🧵🗺️ 🦌 💻 A little thread about #MachineLearning education in ecology.

This fall, I am teaching an ML class based on species distributions. Yesterday's activity was a little game where we kept the same data and tweaked the model to see which combination of data preparation and classifier we could use and whether we "liked" the results. It was, essentially, a computer-assisted vibe check.

The data look like this:

The first thing we tried was a PCA followed by a Random Forest because we are so extremely basic.

It's very obvious that it was not going to work, and so we started thinking a little about how RF generally works, so maybe the PCA is the problem. Let's replace it by a simple Standardizer.

Changing the PCA for a standardizer worked MUCH better! When I asked "So, do we use this model?", one student said, "No -- it works a little too well; this is suspicious".

I love it when the students' instincts lead them to deep insights about models!

So we decided to make a model that worked a little less well. It was time for logistic regression.

Logistic regression was interesting. One of the students said "It looks like a map you would see on Wikipedia", which is true!

It's a big continuous blob of predicted presences, which is making an OK prediction in parts of the range, but misses two important things: there are no observations near the coasts, and the logistic regression misses an inland population to the East.

It gets the "spirit" right, but misses the detail.

So it was time to get serious, and by serious I mean it was time to do a BRT.

- **EXERCISE DETAILS**:
According to the thread about machine learning education in ecology, what replaced the PCA when the first approach with a Random Forest did not work?

- **EXTRACTED DATA**:

Simulation summary

one Pt adatom on free-standing monolayer 1H-MoS2 with one Mo replaced by Re, at the relaxed adatom position / r2SCAN+rVV10 (remark: this method missed its lab check) / distance from the sheet's mid-plane: 2.70 Å
gas-phase dissociative electron attachment e⁻ + SiMe(OH)3 → Si(OH)3⁻ + CH3 / r2SCAN-D4//ωB97X-D3(BJ) (remark: not checked against measurements) / thermochemical threshold at 0 K: 2.70 eV
amorphous InGaZnO_x (In/Ga/Zn molar ratio 3/1/2), Zn atom (neighbours O at 1.89, 1.98 and 2.01 Å; H at 1.72 Å; nearest metal Ga at 3.12 Å; 1.72 Å from the defect) at an O vacancy holding two H (charge 0; as two H on metals; the missing O was bonded to 1 In, 1 Ga and 2 Zn; nearest metals Zn at 1.9 Å, Ga at 1.9 Å, Zn at 2.2 Å, In at 2.8 Å and Ga at 3.4 Å) / r2SCAN (remark: such values missed their lab check; a learned potential made the glass; the sign means little, as η is near 1) / C_Q(⁶⁷Zn): 16.5 MHz / quadrupolar asymmetry parameter η_Q: 0.97
gas-phase dissociation Ru(OMe) → Ru + OCH3 / ωB97M-V//ωB97X-D3(BJ) (remark: not checked against measurements; an atom's spin-orbit lowering may be too small) / BDE(0 K): 2.88 eV
As dangling bond (backed by one As, one Ga and one In) with added H near the interface of Al2O3 on As-terminated In0.5Ga0.5As(001), distance from interface 1 0.9 Å, within In0.5Ga0.5As, upper (001) face ending in As and adjoining Al2O3 / r2SCAN (remark: one site in one model; a lower structure may be missing; not checked against measurements) / reaction energy ΔE of passivation by atom exchange with H2 molecules, for a Fermi level in the middle of the In0.5Ga0.5As band gap (ΔE < 0 if exothermic): -0.36 eV
an isolated pair of neutral Mn and In atoms, lowest electronic state found, relative to the separate atoms / scalar-relativistic MP2 (remark: not checked against measurements) / V(r = 0.3 Å): 7878.6 eV / V(r = 0.35 Å): 5303.9 eV / V(r = 0.4 Å): 3703.8 eV / V(r = 0.45 Å): 2676.0 eV / V(r = 0.5 Å): 1973.0 eV / V(r = 0.6 Å): 1058.3 eV
dissociative electron attachment to gas-phase BClI yielding Cl⁻ and BI / ωB97M-V//ωB97X-D3(BJ) (remark: not checked against measurements) / thermochemical threshold at 0 K: 0.09 eV
SiO2 (amorphous, dried, strained and exposed Si, free OH: 1.4/nm²), Cl atom (in Cl5Ta; bonded to Ta; Cl-Ta 2.32 Å; one of 3 alike) of reacted TaCl5 (inserted into a surface Si-O bond), areal coverage of 0.69 per square nanometer / HSE06 ΔSCF on r2SCAN+rVV10 geometries (remark: not checked against measurements; one small patch, and a learned potential made the glass; the surface is metastable, as it has a lower form; other products may be lower) / Cl 2p3/2 binding energy minus the mean 2p3/2 binding energy of the inequivalent Cl atoms bonded to Ta in gaseous TaCl5: -1.51 eV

Simulation summary

- Mo2VPtSe8 (P2/m), at 2 GPa: vdW-DF2 calculated E$_{g}$ 0.0 eV
- Ag$_{5}$PO$_{4}$F$_{2}$ (Amm2): B3LYP calculated E$_{g}$ 1.9 eV
- YHg$_{2}$Al$_{2}$ (I4/mmm), on the lattice of YAu2Al2: DFT-PBEsol calculated E$_{g}$ 0.0 eV
- C$_{2}$H$_{6}$Hg$_{2}$O$_{6}$Te$_{2}$ (C2/c), at 6 GPa: DD-RSH-CAM calculated E$_{g}$ 3.5 eV
- rhombohedral Ti2PbN (R-3m): r²SCAN+SOC calculated E$_{g}$ 0.0 eV
- CaRuIn (Pnma): DFT-r2SCAN calculated E$_{g}$ 0.0 eV
- ReWCr$_{10}$ (P$\bar{1}$): HSEsol calculated E$_{g}$ 0.0 eV
- Lu4FeZn3 (P4/mmm), on the lattice of Sc4FeZn3: HSEsol calculated E$_{g}$ 0.0 eV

Simulation summary

r2SCAN run on Ba₂Sr₃GaAl₅ [P-6m2] (remark: metallic, and in good metals electrons carry most of the heat) finished: bulk over shear modulus = 1.92, longitudinal sound speed = 3.88 km/s, transverse sound speed = 2.15 km/s, mean sound speed = 2.39 km/s, Debye temperature = 230 K, minimum lattice thermal conductivity = 0.47 W/(m K)
r2SCAN+rVV10 run on Sr₃InP₃ [Cmce] finished: bulk over shear modulus = 2.33, longitudinal sound speed = 4.45 km/s, transverse sound speed = 2.33 km/s, mean sound speed = 2.60 km/s, Debye temperature = 254 K, minimum lattice thermal conductivity = 0.55 W/(m K)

Simulation summary

formula; functional; net change in energy since the start [eV]
Si: silicon with 2 Sb added and 1 Si removed, in charge state +1, structure 81d96f; PBEsol; -0.15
Calculated properties

RbMgSb [P4/nmm], at 1 GPa by LDA (remark: doubtful) => static permittivity 11.6
ZrPt2S4Se2 [Cm, no. 8] by SCAN (remark: doubtful: it includes the strain energy of another functional's geometry) => energy of formation -0.89 eV/atom
Hf3ZnCd2Ga6 [C2/m, no. 12] by r2SCAN => mean distance from Zn to its 12 nearest neighbours 2.879 Å, mean distance from Cd to its 12 nearest neighbours 2.923 Å
YTaAs [I4/mmm, no. 139], +1.5% biaxial strain in the (001) plane by HSE06 => lowest optical phonon at the zone centre (negative if imaginary) 120.0 cm⁻¹
NaLi2AuI4 [I-42m, no. 121] by r2SCAN (remark: doubtful: two programs disagree under PBEsol) => lattice constant c 13.07 Å
IrPS [P213] by MACE-MPA-0 (machine-learned potential) => volume 15.6 Å³/atom
HfV2MoO6 [R3] by r2SCAN (remark: doubtful) => largest spin moment on one atom 2.003 μB
EuOH [R-3m, no. 166], -3% biaxial strain in the (0001) plane by PET-OMat-S (machine-learned potential) => lowest optical phonon at the zone centre (negative if imaginary) 92.29 cm⁻¹
BaLaZn2Ge2 [P-3m1, no. 164], on the lattice of BaLaZn2Si2 by vdW-DF => density of states within about 0.2 eV of the Fermi level 0.498 states/eV per atom
RuIn3 [P4_2/mnm, no. 136] by r2SCAN+D3(BJ)-ATM => calculated band gap 0.37 eV
Sc6Ga2N [Fm-3m, no. 225] by HSEsol => density of states within about 0.2 eV of the Fermi level 0.712 states/eV per atom
BaNiZnBr6 [P312, no. 149] by WC => volume 29.9 Å³/atom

Calculated properties

Within DFT (PBEsol), monoclinic ordered Al0.25Ga0.75P0.25Sb0.75 (space group Pm, monoclinic) is found to have a highest zone-centre vibration of the computed cell of 380.3 cm⁻¹ and an energy of mixing from Ga4PSb3 and Al4PSb3 in the Amm2 structure of 1.780 meV/atom.
rhombohedral ordered Ba0.5Sr0.5TiO3 (space group R3m, rhombohedral) was studied in DFT (PBE), where its highest zone-centre vibration of the computed cell equals 776.0 cm⁻¹.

- **EXERCISE OUTPUT**:
A simple Standardizer.